WHAT YOU WILL DO:
Below are lines of data, and only some are wanted. Please repeat exactly those from the line that has "functional: PBE+D2" through the line that has "electron affinity: 2.98 eV".

*** SUPPLIED ENTRIES ***

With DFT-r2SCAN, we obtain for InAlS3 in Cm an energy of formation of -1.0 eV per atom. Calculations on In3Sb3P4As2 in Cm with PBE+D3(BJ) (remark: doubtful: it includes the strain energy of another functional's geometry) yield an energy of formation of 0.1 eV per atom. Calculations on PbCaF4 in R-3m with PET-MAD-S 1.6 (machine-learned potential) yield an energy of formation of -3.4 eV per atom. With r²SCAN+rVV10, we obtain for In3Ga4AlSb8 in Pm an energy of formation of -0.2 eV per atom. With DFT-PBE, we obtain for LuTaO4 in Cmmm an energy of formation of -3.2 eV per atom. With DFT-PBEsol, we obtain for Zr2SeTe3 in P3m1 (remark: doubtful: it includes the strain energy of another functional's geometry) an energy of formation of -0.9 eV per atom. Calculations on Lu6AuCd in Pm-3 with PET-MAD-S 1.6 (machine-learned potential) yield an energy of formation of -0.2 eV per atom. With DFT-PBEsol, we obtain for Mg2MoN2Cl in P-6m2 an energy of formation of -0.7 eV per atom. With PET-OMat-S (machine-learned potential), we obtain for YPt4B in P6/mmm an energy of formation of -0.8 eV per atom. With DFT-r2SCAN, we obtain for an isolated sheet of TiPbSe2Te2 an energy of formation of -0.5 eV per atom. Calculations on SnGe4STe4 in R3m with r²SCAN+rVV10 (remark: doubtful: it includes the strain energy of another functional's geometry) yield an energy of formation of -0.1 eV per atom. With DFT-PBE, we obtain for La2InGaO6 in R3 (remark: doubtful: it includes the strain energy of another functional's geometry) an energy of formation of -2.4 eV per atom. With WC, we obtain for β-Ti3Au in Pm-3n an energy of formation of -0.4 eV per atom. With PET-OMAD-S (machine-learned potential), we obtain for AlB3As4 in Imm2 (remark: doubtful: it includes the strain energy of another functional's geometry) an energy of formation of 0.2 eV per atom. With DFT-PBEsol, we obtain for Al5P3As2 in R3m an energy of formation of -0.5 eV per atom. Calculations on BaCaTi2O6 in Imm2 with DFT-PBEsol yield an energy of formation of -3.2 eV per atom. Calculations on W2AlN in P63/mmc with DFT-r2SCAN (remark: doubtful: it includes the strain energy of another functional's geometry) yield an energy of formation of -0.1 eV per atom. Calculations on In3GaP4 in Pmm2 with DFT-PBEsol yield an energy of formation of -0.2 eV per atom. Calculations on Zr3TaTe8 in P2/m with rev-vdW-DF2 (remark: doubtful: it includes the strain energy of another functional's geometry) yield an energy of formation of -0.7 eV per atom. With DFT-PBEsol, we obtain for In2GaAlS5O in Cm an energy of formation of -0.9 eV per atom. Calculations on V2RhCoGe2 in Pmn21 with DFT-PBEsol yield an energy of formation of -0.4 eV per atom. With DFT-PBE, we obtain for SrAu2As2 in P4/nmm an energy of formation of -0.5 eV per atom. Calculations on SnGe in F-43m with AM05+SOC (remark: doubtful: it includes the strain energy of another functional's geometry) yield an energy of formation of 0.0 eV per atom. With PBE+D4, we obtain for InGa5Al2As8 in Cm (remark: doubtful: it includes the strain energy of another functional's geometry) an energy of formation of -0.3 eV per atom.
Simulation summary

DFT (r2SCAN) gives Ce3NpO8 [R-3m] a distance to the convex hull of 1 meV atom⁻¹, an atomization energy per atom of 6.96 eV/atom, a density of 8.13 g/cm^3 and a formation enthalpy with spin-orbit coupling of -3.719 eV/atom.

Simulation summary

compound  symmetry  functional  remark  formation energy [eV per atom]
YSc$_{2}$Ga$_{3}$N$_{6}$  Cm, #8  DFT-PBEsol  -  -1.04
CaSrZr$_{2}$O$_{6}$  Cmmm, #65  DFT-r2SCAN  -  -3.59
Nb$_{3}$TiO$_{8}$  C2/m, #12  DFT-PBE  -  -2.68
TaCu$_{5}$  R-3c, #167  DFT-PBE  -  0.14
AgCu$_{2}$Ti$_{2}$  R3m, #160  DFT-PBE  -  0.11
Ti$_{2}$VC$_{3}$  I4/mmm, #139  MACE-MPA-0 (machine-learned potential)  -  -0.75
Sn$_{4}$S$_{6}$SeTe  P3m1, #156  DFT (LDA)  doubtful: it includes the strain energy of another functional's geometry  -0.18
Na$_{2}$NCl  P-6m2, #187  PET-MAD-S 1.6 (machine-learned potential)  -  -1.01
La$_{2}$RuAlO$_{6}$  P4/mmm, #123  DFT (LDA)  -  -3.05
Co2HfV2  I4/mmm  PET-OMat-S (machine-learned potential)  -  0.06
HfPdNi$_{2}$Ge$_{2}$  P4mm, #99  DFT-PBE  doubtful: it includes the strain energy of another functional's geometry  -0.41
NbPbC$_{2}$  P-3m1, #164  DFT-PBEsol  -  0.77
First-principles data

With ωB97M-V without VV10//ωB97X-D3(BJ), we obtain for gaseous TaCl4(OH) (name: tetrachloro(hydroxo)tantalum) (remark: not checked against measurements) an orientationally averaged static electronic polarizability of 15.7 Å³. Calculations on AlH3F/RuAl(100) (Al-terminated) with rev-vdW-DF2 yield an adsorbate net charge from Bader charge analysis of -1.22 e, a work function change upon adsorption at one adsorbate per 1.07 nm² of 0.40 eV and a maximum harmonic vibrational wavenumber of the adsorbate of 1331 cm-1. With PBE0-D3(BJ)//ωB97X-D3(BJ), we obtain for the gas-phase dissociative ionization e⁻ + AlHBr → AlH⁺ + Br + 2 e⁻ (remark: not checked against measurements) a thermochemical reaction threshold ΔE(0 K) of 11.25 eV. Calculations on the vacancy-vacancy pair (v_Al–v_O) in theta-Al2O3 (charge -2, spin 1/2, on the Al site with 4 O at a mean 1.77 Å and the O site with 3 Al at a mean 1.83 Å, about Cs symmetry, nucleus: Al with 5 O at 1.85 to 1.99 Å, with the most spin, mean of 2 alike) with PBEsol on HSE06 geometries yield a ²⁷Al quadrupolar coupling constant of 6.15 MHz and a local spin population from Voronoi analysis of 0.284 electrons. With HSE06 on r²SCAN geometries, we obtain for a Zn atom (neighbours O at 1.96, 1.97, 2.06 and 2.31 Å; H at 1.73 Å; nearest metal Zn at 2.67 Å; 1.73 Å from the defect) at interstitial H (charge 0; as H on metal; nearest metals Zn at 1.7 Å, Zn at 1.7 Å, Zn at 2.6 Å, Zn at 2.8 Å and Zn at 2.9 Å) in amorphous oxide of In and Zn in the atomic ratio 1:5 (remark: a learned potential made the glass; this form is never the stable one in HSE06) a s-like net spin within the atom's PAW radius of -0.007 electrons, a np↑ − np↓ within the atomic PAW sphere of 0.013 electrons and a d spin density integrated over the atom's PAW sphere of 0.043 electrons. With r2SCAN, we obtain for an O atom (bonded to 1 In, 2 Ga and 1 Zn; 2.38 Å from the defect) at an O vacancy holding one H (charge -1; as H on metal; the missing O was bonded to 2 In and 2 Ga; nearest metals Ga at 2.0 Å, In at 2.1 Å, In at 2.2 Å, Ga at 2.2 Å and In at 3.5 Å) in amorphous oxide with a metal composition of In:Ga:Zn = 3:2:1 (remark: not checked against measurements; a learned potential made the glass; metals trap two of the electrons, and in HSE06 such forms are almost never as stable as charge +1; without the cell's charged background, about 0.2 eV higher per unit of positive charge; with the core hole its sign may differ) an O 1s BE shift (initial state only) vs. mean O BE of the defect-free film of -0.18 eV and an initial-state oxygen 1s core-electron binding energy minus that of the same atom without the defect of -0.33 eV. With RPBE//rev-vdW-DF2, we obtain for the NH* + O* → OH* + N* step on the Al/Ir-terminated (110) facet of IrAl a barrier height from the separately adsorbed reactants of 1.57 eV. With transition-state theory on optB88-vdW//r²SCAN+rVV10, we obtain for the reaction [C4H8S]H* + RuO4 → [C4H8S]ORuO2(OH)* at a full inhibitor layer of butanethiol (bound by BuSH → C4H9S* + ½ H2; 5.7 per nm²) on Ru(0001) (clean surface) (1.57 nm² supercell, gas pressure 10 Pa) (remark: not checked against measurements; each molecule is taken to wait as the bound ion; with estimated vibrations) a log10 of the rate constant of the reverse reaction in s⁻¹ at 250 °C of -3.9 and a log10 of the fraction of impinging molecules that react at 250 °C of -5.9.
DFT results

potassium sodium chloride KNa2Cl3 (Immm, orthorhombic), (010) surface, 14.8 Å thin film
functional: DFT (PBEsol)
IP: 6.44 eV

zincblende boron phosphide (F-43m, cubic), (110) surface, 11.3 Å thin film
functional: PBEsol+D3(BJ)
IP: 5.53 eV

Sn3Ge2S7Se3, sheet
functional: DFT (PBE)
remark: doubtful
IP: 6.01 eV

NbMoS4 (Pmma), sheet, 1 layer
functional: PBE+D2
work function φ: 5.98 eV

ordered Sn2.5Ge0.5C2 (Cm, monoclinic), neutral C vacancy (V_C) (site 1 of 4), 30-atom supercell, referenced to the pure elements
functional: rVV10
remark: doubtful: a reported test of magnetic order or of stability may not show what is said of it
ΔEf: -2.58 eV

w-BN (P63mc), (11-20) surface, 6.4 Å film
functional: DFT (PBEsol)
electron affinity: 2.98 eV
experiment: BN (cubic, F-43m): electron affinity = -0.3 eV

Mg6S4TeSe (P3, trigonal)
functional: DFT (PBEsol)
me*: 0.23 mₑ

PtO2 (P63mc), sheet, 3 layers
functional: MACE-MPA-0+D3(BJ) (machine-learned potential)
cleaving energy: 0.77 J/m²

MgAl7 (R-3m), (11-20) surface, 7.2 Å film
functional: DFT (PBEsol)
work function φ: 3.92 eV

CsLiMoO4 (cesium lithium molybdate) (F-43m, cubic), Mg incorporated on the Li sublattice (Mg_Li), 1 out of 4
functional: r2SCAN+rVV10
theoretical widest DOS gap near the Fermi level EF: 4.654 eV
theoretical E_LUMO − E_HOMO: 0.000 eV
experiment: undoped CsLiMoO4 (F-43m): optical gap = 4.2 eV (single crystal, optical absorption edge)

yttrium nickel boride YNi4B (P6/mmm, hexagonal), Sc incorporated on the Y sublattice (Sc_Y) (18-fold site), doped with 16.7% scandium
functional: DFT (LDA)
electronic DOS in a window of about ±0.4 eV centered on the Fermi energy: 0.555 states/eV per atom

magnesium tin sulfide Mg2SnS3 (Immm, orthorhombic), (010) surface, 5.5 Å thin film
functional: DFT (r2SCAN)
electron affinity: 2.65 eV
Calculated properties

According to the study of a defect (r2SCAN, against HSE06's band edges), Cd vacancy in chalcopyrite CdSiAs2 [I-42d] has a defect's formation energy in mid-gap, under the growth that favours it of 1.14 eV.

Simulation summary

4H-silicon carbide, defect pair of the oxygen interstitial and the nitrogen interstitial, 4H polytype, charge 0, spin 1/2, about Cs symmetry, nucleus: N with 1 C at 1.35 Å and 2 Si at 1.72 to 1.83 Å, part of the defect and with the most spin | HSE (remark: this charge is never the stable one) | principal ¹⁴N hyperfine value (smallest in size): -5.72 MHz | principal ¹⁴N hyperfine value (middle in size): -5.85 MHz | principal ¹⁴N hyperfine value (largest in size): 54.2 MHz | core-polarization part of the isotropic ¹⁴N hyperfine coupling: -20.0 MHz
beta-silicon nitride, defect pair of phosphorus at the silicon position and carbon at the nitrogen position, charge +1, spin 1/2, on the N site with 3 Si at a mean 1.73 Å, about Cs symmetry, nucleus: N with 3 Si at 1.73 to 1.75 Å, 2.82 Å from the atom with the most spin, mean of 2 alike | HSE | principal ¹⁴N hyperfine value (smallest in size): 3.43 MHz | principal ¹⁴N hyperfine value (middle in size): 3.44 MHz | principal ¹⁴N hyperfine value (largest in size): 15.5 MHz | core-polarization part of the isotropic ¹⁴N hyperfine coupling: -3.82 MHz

*** End of SUPPLIED ENTRIES ***

WRITTEN REPLY:
functional: PBE+D2
work function φ: 5.98 eV

ordered Sn2.5Ge0.5C2 (Cm, monoclinic), neutral C vacancy (V_C) (site 1 of 4), 30-atom supercell, referenced to the pure elements
functional: rVV10
remark: doubtful: a reported test of magnetic order or of stability may not show what is said of it
ΔEf: -2.58 eV

w-BN (P63mc), (11-20) surface, 6.4 Å film
functional: DFT (PBEsol)
electron affinity: 2.98 eV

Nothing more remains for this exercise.